Using the fastai2 `Datasets` to make an time series dataset.

Transforms

Basic function to process time-series data before assembling it in a DataLoaders.

class NormalizeTS[source]

NormalizeTS(verbose=False, make_ones=True, eps=1e-07, mean=None) :: ItemTransform

Normalize the Time-Series.

norm = NormalizeTS()
o = (TSTensorSeq(torch.arange(10.)),TSTensorSeqy( torch.arange(10,15),x_len=10))
o_en = norm(o)
test_eq(o_en[0].mean(), 0)
test_eq(o_en[1].mean()==0, False)
dec_o = norm.decode(o_en)
test_eq(dec_o[0],o[0])

f,axs = plt.subplots(1,3, sharey=True)
ax = o[0].show(axs[0])
o[1].show(ax)
ax.plot([0,15],[0,0],'--')
ax = o_en[0].show(axs[1])
o_en[1].show(ax)
ax.plot([0,15],[0,0],'--')
ax = dec_o[0].show(axs[2])
dec_o[1].show(ax)
ax.plot([0,15],[0,0],'--')
[<matplotlib.lines.Line2D at 0x7fd73a94f990>]
norm = NormalizeTS(mean=9)
o = (TSTensorSeq(torch.arange(10.)),TSTensorSeqy( torch.arange(10,15),x_len=10))
o_en = norm(o)
test_eq(o_en[0][-1], 0)
test_eq(o_en[1][-1]==0, False)
dec_o = norm.decode(o_en)
test_eq(dec_o[0],o[0])

f,axs = plt.subplots(1,3, sharey=True)
ax = o[0].show(axs[0])
o[1].show(ax)
ax.plot([0,15],[0,0],'--')
ax = o_en[0].show(axs[1])
o_en[1].show(ax)
ax.plot([0,15],[0,0],'--')
ax = dec_o[0].show(axs[2])
dec_o[1].show(ax)
ax.plot([0,15],[0,0],'--')
[<matplotlib.lines.Line2D at 0x7fd73a82bb90>]

TSDataLoaders

Utils

concat_ts_list[source]

concat_ts_list(train, val)

a = [np.random.randn(3,10)]*50
b = [np.random.randn(3,5)]*50
r = concat_ts_list(a,b)
test_eq(r[0].shape,(3,15))
test_eq(r[0], np.concatenate([a[0],b[0]],1))

make_test[source]

make_test()

Splits the every ts in items based on horizon + lookback*, where the last part will go into val and the first in train.

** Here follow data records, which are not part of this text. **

DFT results

| compound | space group | system | functional | remark | result |
|---|---|---|---|---|---|
| Ba4Ga2O7 | No. 14 | hydrogen interstitial (H_{i}) | r²SCAN with HSE06 band edges | - | trap level E_t − E_v (1−/1+) 3.35 eV; trap depth E_c − E_t (1−/1+) 1.70 eV |
| InSb2S4Cl | No. 12 | indium-on-antimony antisite (In_{Sb}), 4i site at (0.45, 0, 0.22), under the growth conditions most favorable for the defect | r²SCAN+rVV10 with HSE06 band edges | further charges may be stable | ΔE_f(q = 0) with the Fermi energy at the VBM 0.71 eV; ΔE_f(q = -1) with the Fermi energy at the VBM 2.31 eV; ΔE_f(q = -2) with the Fermi energy at the VBM 3.90 eV |
| HfCuGa | No. 194 | (10-10) surface, CuGa-terminated, with 2 Hf beneath | DFT-r2SCAN | - | azimuthally averaged tensile surface stress 3.4 N/m |
| monoclinic ZrO2 | P21/c | Mg on Zr's site next to N on O's site | DFT-HSE06 | shallow levels aren't counted | lowest stable charge state -3 e |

*if keep_lookback: it will only remove horizon from train otherwise also lookback.

make_test_pct[source]

make_test_pct()

Splits the every ts in items based on pct(percentage) of the length of the timeserie, where the last part will go into val and the first in train.

a = [np.random.randn(3,15)]*50
train, val = make_test(a,5,5)
test_eq(train[0],a[0][:,:-10])
test_eq(val[0],a[0][:,-10:])

train, val = make_test(a,5,5,True)
test_eq(train[0],a[0][:,:-5])
test_eq(val[0],a[0][:,-10:])

Dataloaders

d = {}
d.pop('k',1)
1

class TSDataLoaders[source]

TSDataLoaders(*loaders, path='.', device=None) :: DataLoaders

Basic wrapper around several DataLoaders.

dbunch = TSDataLoaders.from_folder(path, horizon = 14, step=5, bs=64, nrows=10, device = 'cpu', after_batch=noop)
for o in dbunch[0]:
    test_close(o[0].mean(),0)
    test_close(o[0].std(),1,eps=.1)    
Train:1255; Valid: 50; Test 10

TSDataLoaders.from_items[source]

TSDataLoaders.from_items(items:L, horizon:int, valid_pct=1.5, seed=None, lookback=None, step=1, incl_test=True, path:Path='.', device=None, norm=True, min_seq_len=None, max_std=2, bs=64, shuffle=False, num_workers=None, verbose=False, do_setup=True, pin_memory=False, timeout=0, batch_size=None, drop_last=False, indexed=None, n=None, wif=None, before_iter=None, after_item=None, before_batch=None, after_batch=None, after_iter=None, create_batches=None, create_item=None, create_batch=None, retain=None, get_idxs=None, sample=None, shuffle_fn=None, do_batch=None)

Create an list of time series.

The DataLoader for the test set will be save as an attribute under test

TSDataLoaders.from_folder[source]

TSDataLoaders.from_folder(data_path:Path, valid_pct=0.5, seed=None, horizon=None, lookback=None, step=1, nrows=None, skiprows=None, incl_test=True, path:Path='.', device=None, norm=True, min_seq_len=None, max_std=2, bs=64, shuffle=False, num_workers=None, verbose=False, do_setup=True, pin_memory=False, timeout=0, batch_size=None, drop_last=False, indexed=None, n=None, wif=None, before_iter=None, after_item=None, before_batch=None, after_batch=None, after_iter=None, create_batches=None, create_item=None, create_batch=None, retain=None, get_idxs=None, sample=None, shuffle_fn=None, do_batch=None)

Create from M-compition style in path with train,test csv-files.

The DataLoader for the test set will be save as an attribute under test

dbunch = TSDataLoaders.from_folder(path, horizon = 14, step=5, bs=64, nrows=100)
dbunch.train.show_batch(max_n=4)
Train:9408; Valid: 500; Test 100
dbunch.test.show_batch(max_n=4)